Challenges of Distributed Computing

distributed computing is a computation task done in several computers over network. Compared to a computing done in a single computer, distributing computing has more challenges. A simple distributed computation involves two servers server A, and server B. Server A is connected to server B via network. Server A calls server B synchronously for a computation.

Things can go wrong in this picture,

  • A calls B, but B does not receives the call
  • A calls B, but A ignores/cancels B response before B returns
  • B returns, but A does not receive the response

In a computation done in single machine, where a function A calls another function B. the problems above will not happen. When function A calls function B, we know B is going to receive the request and returns at some point in time, as long as we assume the machine does not halt.
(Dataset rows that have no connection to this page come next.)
Formula & Symmetry & Functional & Result \\
\hline
Br8Fe2PdTl & Cm & r2SCAN+U+rVV10 & ⟨V_Bader⟩(Tl) 34.1 Å³; ⟨V_Bader⟩(Fe) 13.6 Å³; ⟨V_Bader⟩(Pd) 16.4 Å³; ⟨V_Bader⟩(Br) 34.9 Å³ \\
NiSi2Zr3 & Pnma & r²SCAN & ⟨V_Bader⟩(Zr) 15.5 Å³; ⟨V_Bader⟩(Ni) 16.1 Å³; ⟨V_Bader⟩(Si) 22.0 Å³ \\
In2La2Zn3 & C2/m & r²SCAN & ⟨V_Bader⟩(La) 24.8 Å³; ⟨V_Bader⟩(Zn) 20.4 Å³; ⟨V_Bader⟩(In) 27.8 Å³ \\
As2HfNbSi2 & P4mm & r²SCAN & ⟨V_Bader⟩(Hf) 13.1 Å³; ⟨V_Bader⟩(Nb) 13.8 Å³; ⟨V_Bader⟩(Si) 16.6 Å³; ⟨V_Bader⟩(As) 20.6 Å³ \\
BiMg3Rh3 & R-3m & r²SCAN & ⟨V_Bader⟩(Mg) 6.1 Å³; ⟨V_Bader⟩(Rh) 26.8 Å³; ⟨V_Bader⟩(Bi) 25.2 Å³ \\
La4SeS3 & Pm-3m & r2SCAN+rVV10 & ⟨V_Bader⟩(La) 22.8 Å³; ⟨V_Bader⟩(Se) 30.7 Å³; ⟨V_Bader⟩(S) 28.7 Å³ \\
AuCsS2Zn & Cmme & r2SCAN+rVV10 & ⟨V_Bader⟩(Cs) 35.8 Å³; ⟨V_Bader⟩(Zn) 12.7 Å³; ⟨V_Bader⟩(Au) 24.9 Å³; ⟨V_Bader⟩(S) 27.3 Å³ \\
CrTa3W2 & Cmmm & r²SCAN & ⟨V_Bader⟩(Ta) 15.3 Å³; ⟨V_Bader⟩(W) 19.1 Å³; ⟨V_Bader⟩(Cr) 13.5 Å³ \\
Co2(SO4)3 & R-3c & r2SCAN+U & ⟨V_Bader⟩(Co) 7.5 Å³; ⟨V_Bader⟩(S) 3.4 Å³; ⟨V_Bader⟩(O) 15.6 Å³ \\
Ag3ReBr8 & C222 & r2SCAN+rVV10 & ⟨V_Bader⟩(Ag) 19.2 Å³; ⟨V_Bader⟩(Re) 14.8 Å³; ⟨V_Bader⟩(Br) 32.5 Å³ \\
Cr2Li2N8OSr6 & P-1 & r²SCAN & ⟨V_Bader⟩(Li) 3.0 Å³; ⟨V_Bader⟩(Sr) 17.6 Å³; ⟨V_Bader⟩(Cr) 7.6 Å³; ⟨V_Bader⟩(O) 18.4 Å³; ⟨V_Bader⟩(N) 17.6 Å³ \\
NaYCr2O8 & I-4m2 & r²SCAN & ⟨V_Bader⟩(Na) 7.7 Å³; ⟨V_Bader⟩(Y) 12.2 Å³; ⟨V_Bader⟩(Cr) 7.0 Å³; ⟨V_Bader⟩(O) 15.5 Å³ \\
Cl4InKNa2 & P2/m & r2SCAN+rVV10 & ⟨V_Bader⟩(K) 20.6 Å³; ⟨V_Bader⟩(Na) 9.4 Å³; ⟨V_Bader⟩(In) 29.7 Å³; ⟨V_Bader⟩(Cl) 34.7 Å³ \\
As2InO8Tl3 & C2/m & r²SCAN & ⟨V_Bader⟩(Tl) 27.1 Å³; ⟨V_Bader⟩(In) 11.7 Å³; ⟨V_Bader⟩(As) 7.6 Å³; ⟨V_Bader⟩(O) 15.0 Å³ \\
B2Rh5Sc2V & P4/mbm & r²SCAN & ⟨V_Bader⟩(Sc) 9.8 Å³; ⟨V_Bader⟩(V) 10.3 Å³; ⟨V_Bader⟩(Rh) 17.5 Å³; ⟨V_Bader⟩(B) 7.5 Å³ \\
LaSi4Y2 & Immm & r²SCAN & ⟨V_Bader⟩(La) 22.1 Å³; ⟨V_Bader⟩(Y) 16.9 Å³; ⟨V_Bader⟩(Si) 23.8 Å³ \\
PuRb2S3 & C2/m & r2SCAN+rVV10 & ⟨V_Bader⟩(Rb) 27.9 Å³; ⟨V_Bader⟩(Pu) 19.6 Å³; ⟨V_Bader⟩(S) 33.7 Å³ \\
AgPd9V2 & P4/mmm & r²SCAN & ⟨V_Bader⟩(V) 10.0 Å³; ⟨V_Bader⟩(Pd) 15.9 Å³; ⟨V_Bader⟩(Ag) 15.2 Å³ \\
BaLa2O5Zn & I4/mcm & r²SCAN & ⟨V_Bader⟩(Ba) 23.1 Å³; ⟨V_Bader⟩(La) 17.6 Å³; ⟨V_Bader⟩(Zn) 10.7 Å³; ⟨V_Bader⟩(O) 13.8 Å³ \\
Br6LiTlU & P-31c & r2SCAN+U & ⟨V_Bader⟩(Li) 4.1 Å³; ⟨V_Bader⟩(Tl) 34.4 Å³; ⟨V_Bader⟩(U) 20.3 Å³; ⟨V_Bader⟩(Br) 41.9 Å³ \\
AsNaO5Ti & P21/c & r²SCAN & ⟨V_Bader⟩(Na) 8.4 Å³; ⟨V_Bader⟩(Ti) 6.9 Å³; ⟨V_Bader⟩(As) 7.5 Å³; ⟨V_Bader⟩(O) 14.7 Å³ \\
HLaSe & P63/mmc & r²SCAN & ⟨V_Bader⟩(La) 20.5 Å³; ⟨V_Bader⟩(H) 8.6 Å³; ⟨V_Bader⟩(Se) 30.4 Å³ \\
Pb6SSe5 & C2/m & r2SCAN+rVV10 & ⟨V_Bader⟩(Pb) 25.5 Å³; ⟨V_Bader⟩(Se) 32.0 Å³; ⟨V_Bader⟩(S) 28.9 Å³ \\
Ba4CaCl10 & R-3m & r2SCAN+rVV10 & ⟨V_Bader⟩(Ba) 26.2 Å³; ⟨V_Bader⟩(Ca) 14.2 Å³; ⟨V_Bader⟩(Cl) 32.5 Å³ \\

However in distributed computing, these problems can happen due to

  • Servers are connected over the network.
  • Network can be down and unstable
  • Servers execute and fail independently

These problems are entirely not new. They are studied in computer network for problem of transmitting a package from computer A to computer B. The solution from the computer network can be applied to solve the problem of not receiving a request or response from a server in distributed computing. Although the problem of receiving a request or response in distributed computing can be hidden from the software developers by a framework/protocol that hides the details of receiving a request/response, the problem of cancelling a call cannot be hidden. The framework can guarantee that when server A cancels B, that B will eventually receive the cancel signal. But as to how B handle the cancel signal, it depends on the nature of the application. For example, if server B behavors as a pure function like computing whether or not a given number is prime, B can ignore the cancel signal. On the other hand, if B is a server that updates bank account balanace, B must handle the cancel signal when it receives the cancel signal from the framework after updating the bank account balance.